Diederick Blom, chief operating officer of intermodal operator Samskip, said in the run up to the original March 29 Brexit date, UK container traffic increased sharply due to a combination of stockpiling and concern over potential trailer congestion at English Channel ports.

“We began doing business with, and getting inquiries from, shippers we had not dealt with before, including some household names,” he said. “We also proved that North Sea routes could handle far more freight, without any risk of terminal tailbacks, customs red tape, driver shortages, or industrial action.”

Geoff Lippitt, PD Ports’ business development director, said the modal shift from truck to containers and short-sea shipping was already underway.

“The role of coastal shipping for the next four to five years is going to be to find alternative routes to UK markets from the EU, and also for UK exports,” he told JOC.com.

“It will be interesting, because for a bulk shipment, you need one customs entry for 5,000 tons.
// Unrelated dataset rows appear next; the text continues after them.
compound, symmetry, case, functional, remark, result
amorphous Nb0.7Al0.3O2.2 on monolayer WS2, -, -, ML-r²SCAN with hybrid band edges, a learned potential made the glass; this method failed a lab check, electron barrier 0.26 eV
Ra2MnSnO6 (radium manganese tin oxide), "P1, No. 1", -, ML-r2SCAN, -, electron effective mass 1.67 electron masses
monolayer α-In2Se3 (octahedral In down) on Al(111), -, -, ML-r²SCAN+rVV10 with HSE06 band edges, this method failed a lab check, electron barrier -0.44 eV
Li3Ce2AgS6 (lithium cerium silver sulfide), "C2/m, No. 12", -, ML-r2SCAN, -, electronic permittivity 8.3
CsS(011)/cubic ZrO2(111), -, -, ML-r²SCAN+rVV10 with HSE06 band edges, -, valence offset (film less substrate) 3.85 eV
BBiO4, C2/c, "neutral B vacancy, B-rich", ML-r2SCAN, -, formation energy 9.02 eV
amorphous Si98B2 oxynitride with 37% N, -, -, ML-r2SCAN, a learned potential made the glass, static dielectric constant 5.40
"film of Au(111) on TmTl(110), coincidence cell 2", -, -, ML-r²SCAN+rVV10, this method failed a lab check, work of separation 2.71 J/m²
Mg-Ca compound MgCa, "P4/mmm, No. 123", -, ML-r2SCAN, -, phonon-limited resistivity at 300 K 7.9 μΩ cm
LaB6/GaN(000-1) Schottky contact, -, -, ML-r²SCAN with HSE06 band edges, this method failed a lab check, electron barrier 0.98 eV
Sn/β-Ga2O3(-201) Schottky contact, -, -, ML-r²SCAN with HSE06 band edges, this method failed a lab check, electron barrier 0.55 eV
ordered ZnSe0.5S0.5, "P3m1, No. 156", "Ti substituting for Zn (Ti(Zn)), in the growth environment that most promotes this defect", ML-r²SCAN with HSE06 band edges, further charges may be stable, formation energy with Fermi level in mid gap 1.01 eV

SnGe₂S₅ (space group P3̄m1) by ML-r2SCAN+rVV10 shifted to the HSE06 gap => α_dir(589 nm) 2.6 per μm
Sc₉Sn₂Pt₁₀N₃ (space group P1̄) by ML-r2SCAN meta-GGA => interband ε_2 averaged over 800–2500 nm 34.5
Pb17SbGe6O36 (space group Cm) by ML-r2SCAN+rVV10 => calculated density 8.18 g cm⁻³
La₂Al₅PS₉ (space group Pmm2) by ML-r2SCAN shifted to the HSE06 gap => birefringence value (Δn) at λ = 589 nm 0.044
LaAl₄C₄ (space group P2/m) by ML-r2SCAN meta-GGA => magnetic moment per atom 0.000 μB/atom
Ho2Te5O13 (space group P-1) by ML-r2SCAN+rVV10 shifted to the HSE06 gap => direct absorption edge (α = 1 μm⁻¹) 4.36 eV
InCrI₃ (space group Immm) by ML-r2SCAN+U+rVV10 => Young's modulus 22.8 GPa
BaCl2F8 (space group I422) by ML-r2SCAN meta-GGA => cohesive energy (E_coh) 2.68 eV per atom
Al₂ZnFe₂Pd (space group P3₁21) by ML-r2SCAN meta-GGA => elastic tensor component C13 78 GPa
Au₃As₂ (space group Fdd2) by ML-r2SCAN meta-GGA => interband part of Im ε(ω) at a photon energy of 0.5 eV 49
Hf₂ZrSc₂TiIr₂ (space group P3m1) by ML-r2SCAN meta-GGA => magnetic moment per atom 0.001 μB/atom
LaAg₅Sn (space group P4/mmm) by ML-r2SCAN meta-GGA => real dielectric function ε_1(633 nm) -7.7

For 5,000 tons shipped in trucks, you have at least 25 customs entries.”

It is this area of customs checks that is likely to present the greatest challenges for the UK in the event of a no-deal Brexit. For almost 40 years, the UK has enjoyed frictionless and customs-free trade with Europe, and many smaller shippers have never been required to declare goods. By the same token, there will not be enough customs officers should all imports and exports need to be inspected.
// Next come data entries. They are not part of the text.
orthorhombic ScSi(010)/cubic ScAuSn(110) interface / ML-r2SCAN+rVV10 (remark: this method failed a lab check) / ideal work of separation (W_sep): 1.88 J m⁻²
tetragonal tricalcium silicate (Ca3SiO5) (#87) / ML-HSE06 / predicted bandgap: 5.49 eV
2L-CuTe2Cl / ML-r2SCAN+rVV10 (remark: this method failed a lab check) / work of adhesion (Wad): 0.329 J m⁻²
Si-ended W5Si3(110)/CoAl(110) interface / ML-r2SCAN+rVV10 (remark: this method failed a lab check) / separation work: 3.46 J m⁻²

Q: What does ML-HSE06 hybrid DFT give for Sb-site Zr in potassium antimonide KSb in P21/c (remark: further charges may be stable)?
A: The E(0/+1) - E_VBM is 0.46 eV.

Q: What does ML-HSE06 hybrid DFT give for the (210) surface of IrSbSe in P213 (from the bulk band edges)?
A: The ionization potential (IP) is 5.62 eV.

Task: estimate the ML-r2SCAN meta-GGA result for Li and Cr on each other's sites in lithium chromium sulfide LiCr2S4 in Fd-3m (charge: 0).
Answer: ΔE for site exchange of a nearby atom pair 1.05 eV

Q: What does ML-r²SCAN+rVV10 with HSE06 band edges give for Pnma TaVO5(100) on R-3m GeSb2Te4(0001)?
A: The valence band offset of TaVO5 with respect to GeSb2Te4 is -3.62 eV.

# Properties predicted by machine learning for known or invented materials (not simulated directly)

ML-DFT (r2SCAN) run on SrLi2V4O12 in P4/nbm, neutral Sr vacancy, Sr-rich finished: energy of formation = 11.83 eV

Robert Keen, director general of the British International Freight Association (BIFA), said his trade body had met with the government regarding increasing customs brokerage capacity at a time when the sector faces a huge shortage of staff of suitable quality

“We emphasized that it could take up to a year to train staff to be fully conversant to prepare a range of basic customs declarations, even if there was a sufficient number of trainers to train those staff, as well as relevant courses for them to attend,” Keen said.

An Organization for Economic Cooperation and Development (OECD) study found that documentation and customs compliance requirements, lengthy administrative procedures, and other delays could increase the transaction costs of goods transported by between 2 to 24 percent of the value of the good.

Not ready for no deal

In a recent report by the Confederation of British Industry (CBI) titled “What Comes Next,” CBI sought the opinions of more than 50 trade associations across the UK economy to assess the readiness for Britain leaving the EU without having a withdrawal deal in place. Their conclusion was that neither the UK nor the EU was ready for a no-deal scenario.

In the run up to the original March 29 Brexit date, UK manufacturers and retailers began to build inventory, anticipating bottlenecks at key border crossings. Preparations cost business billions of pounds, the CBI report said, noting that stockpiling in the run up to March was so significant that it drove never-before-seen distortions in IHS Markit PMI data when manufacturing output growth and new factory orders accelerated to an eight-month high.

If shippers turn to short-sea shipping in large numbers, the smaller UK ports will need to be ready, but they are also being frustrated by government inaction.

Richard Ballantyne, CEO of the British Ports Association (BPA), told JOC.com that the border force that grants approvals for ports to facilitate international traffic and trade and has conditions relating to inspection facilities and licensing was heavily under-resourced.

“A lot of ports are still waiting for updated approvals, so this is not just a port issue, it is also a government issue,” he said at a BPA-hosted Coastal Shipping Summit in London.

Asked at the event for his comment on what his customers could expect after Brexit, the response by Rob Millatt, project manager for UK carrier Scotline, perfectly summed up the issue, “We know as much as anyone else, which is close to zero.”